Feeding families out of Mosul
Food provides a lifeline to people fleeing city
Story by Inger Marie Vennize
Thousands of people have fled western Mosul in Iraq amidst a military offensive to retake the city from ISIL. The World Food Programme (WFP) has provided life-saving, ready-to-eat food to over 325,000 displaced people at screening centres or camps.
A box of ready-to-eat food contains canned meat, chick peas, dried fruit and biscuits, enough for a family of five for three days.
The vast majority of families left their homes with very little possessions. They had to cross the frontline, risking their lives as they fled for safety.
Some people said they slept for a few hours in abandoned houses before continuing to walk.
The Iraqi authorities provide bus transport from military checkpoints near the frontline to gathering points at Tel Kaysum, Shaikh Younis, Scorpion Junction and Albu Seif.
Food inside western Mosul has become very scarce as supply lines have been cut by fighting. Some people told WFP that their last food stock was confiscated by ISIL fighters. Some families have not been eating properly for weeks.

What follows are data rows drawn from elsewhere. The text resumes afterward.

Calculated properties

## ordered Ga₀.₅Al₀.₅N in P3m1, trigonal, -0.5% biaxial strain in the (0001) plane
DFT-PBE results
calculated band gap E_g: 2.74 eV

## Ta₃Al₃C₅ in P6₃/mmc, hexagonal
PW91 results
calculated band gap E_g: 0.00 eV

## HfZr2TiO8 in C222
DFT-PBEsol results
calculated band gap E_g: 3.03 eV

## SiO₂ in P6₂22, hexagonal, +1.2% biaxial strain in the (0001) plane
DFT (LDA) results
calculated band gap E_g: 5.47 eV
experiment: unstrained SiO2 (amorphous, fused silica): band gap 9.0 eV (298 K)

Calculated properties

With ωB97M-V//ωB97X-D3(BJ), we obtain for the gas-phase ion-pair formation e⁻ + PhCF3 → Ph⁺ + CF3⁻ + e⁻ (parent molecule: trifluoromethylbenzene) (remark: not checked against measurements) a thermodynamic energy threshold E_thr at 0 K of 11.04 eV.

With PBE0-D3(BJ)//ωB97X-D3(BJ), we obtain for e + IrOBr4 → Br + IrOBr3+ + 2e (dissociative ionization, gas phase) (remark: not checked against measurements) a thermodynamic energy threshold E_thr at 0 K of 10.42 eV.

Calculations on e + WF5(NCO) → F + WF4(NCO)+ + 2e (dissociative ionization, gas phase) with PBE0-D3(BJ)//ωB97X-D3(BJ) (remark: not checked against measurements) yield a thermodynamic energy threshold E_thr at 0 K of 13.10 eV.

With B2GP-PLYP-D3(BJ)//ωB97X-D3(BJ), we obtain for the gas-phase dissociative electron attachment e⁻ + GeMe(NMe2) → GeMe + NMe2⁻ (remark: not checked against measurements) a thermodynamic energy threshold E_thr at 0 K of 2.89 eV.

With ωB97M-V//ωB97X-D3(BJ), we obtain for the gas-phase dissociative ionization e⁻ + CH3OO → O2 + CH3⁺ + 2 e⁻ (parent molecule: methylperoxyl radical) (remark: not checked against measurements) a thermodynamic energy threshold E_thr at 0 K of 11.09 eV.

Calculations on the gas-phase electron-impact dissociative ionization B(CF3)3 + e⁻ → B(CF3)2⁺ (rearranged) + CF3 + 2e⁻ with r²SCAN-D4//ωB97X-D3(BJ) (remark: not checked against measurements) yield a thermodynamic energy threshold E_thr at 0 K of 9.80 eV.

With r²SCAN-D4//ωB97X-D3(BJ), we obtain for the gas-phase dissociative ionization e⁻ + BCl2(dmp) → BCl2 + dmp⁺ (rearranged) + 2 e⁻ (dmp: 3-dimethylaminopropyl) (remark: not checked against measurements) a thermodynamic energy threshold E_thr at 0 K of 10.07 eV.

Calculations on the Rh⁺ + H + 2e⁻ channel of gas-phase RhH electron ionization with CCSD(T)//ωB97X-D3(BJ) (remark: not checked against measurements; an atom's spin-orbit lowering may be too small) yield a thermodynamic energy threshold E_thr at 0 K of 10.32 eV.

Calculations on ion-pair production in the gas phase (e + CrOF4 → O⁺ + CrF4⁻ + e) with PBE0-D3(BJ)//ωB97X-D3(BJ) (remark: not checked against measurements) yield a thermodynamic energy threshold E_thr at 0 K of 11.91 eV.

Calculations on the gas-phase dissociative electron attachment e⁻ + Ta(NtBu)H3 → TaH3 + NtBu⁻ with PBE0-D3(BJ)//ωB97X-D3(BJ) (remark: not checked against measurements) yield a thermodynamic energy threshold E_thr at 0 K of 6.27 eV.

Calculations on the gas-phase dissociative ionization e⁻ + GeCl(OEt) → GeCl⁺ + OEt + 2 e⁻ with PBE0-D3(BJ)//ωB97X-D3(BJ) (remark: not checked against measurements; a structure keeps a stray imaginary mode) yield a thermodynamic energy threshold E_thr at 0 K of 11.15 eV.

With PBE0-D3(BJ)//ωB97X-D3(BJ), we obtain for electron-induced heterolytic cleavage of gas-phase AuI into the Au cation and the I anion (remark: not checked against measurements; includes a large, rough spin-orbit shift) a thermodynamic energy threshold E_thr at 0 K of 8.65 eV.

Calculations on the gas-phase ion-pair formation e⁻ + Sn(tBu) → Sn⁻ + tBu⁺ + e⁻ with r²SCAN-D4//ωB97X-D3(BJ) (remark: not checked against measurements) yield a thermodynamic energy threshold E_thr at 0 K of 6.99 eV.

With ωB97M-V//ωB97X-D3(BJ), we obtain for the gas-phase dissociative electron attachment e⁻ + SnH2(NH2)2 → SnH2(NH2)⁻ + NH2 (remark: not checked against measurements) a thermodynamic energy threshold E_thr at 0 K of 1.36 eV.

Calculations on the gas-phase dissociative ionization e⁻ + SiMeF2 → SiF2 + CH3⁺ + 2 e⁻ with CCSD(T)//ωB97X-D3(BJ) (remark: not checked against measurements) yield a thermodynamic energy threshold E_thr at 0 K of 11.56 eV.

With PBE0-D3(BJ)//ωB97X-D3(BJ), we obtain for the appearance of H⁺ from gaseous GeH(OH) under electron impact (co-products: Ge(OH) + 2 e⁻) (remark: not checked against measurements) a thermodynamic energy threshold E_thr at 0 K of 16.39 eV.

WFP gives each family a ready-to-eat box of food at the gathering points, that will last them a few days until they are settled in a tent and start receiving monthly food rations.
Some of the local NGOs are giving families a cup of strong, sweet tea at the gathering points. Others give them bread, biscuits and hard-boiled eggs to survive on until they reach camps.
The new Hamman al-Alil camp next to the screening centre filled up in only four days, and is now temporarily home to over 22,000 people.
Other people are taken to camps in Qayyarah, Hassan Sham and other places with available tents.
Once families are settled in camps with access to cooking facilities, WFP provides monthly food rations of staples such as wheat flour, rice, chick peas, lentils sugar, salt and oil, covering the food needs of a family of five for one month.
As of 22 March, almost 90,000 people had been assisted with these rations, containing staples such as wheat flour, rice, beans, lentils, sugar, salt and oil.
Since the start of the initial Mosul offensive in October 2016, WFP has provided ready-to-eat food for more than 1.3 million people from Mosul and the Mosul corridor. This includes families in camps and those remaining in their homes.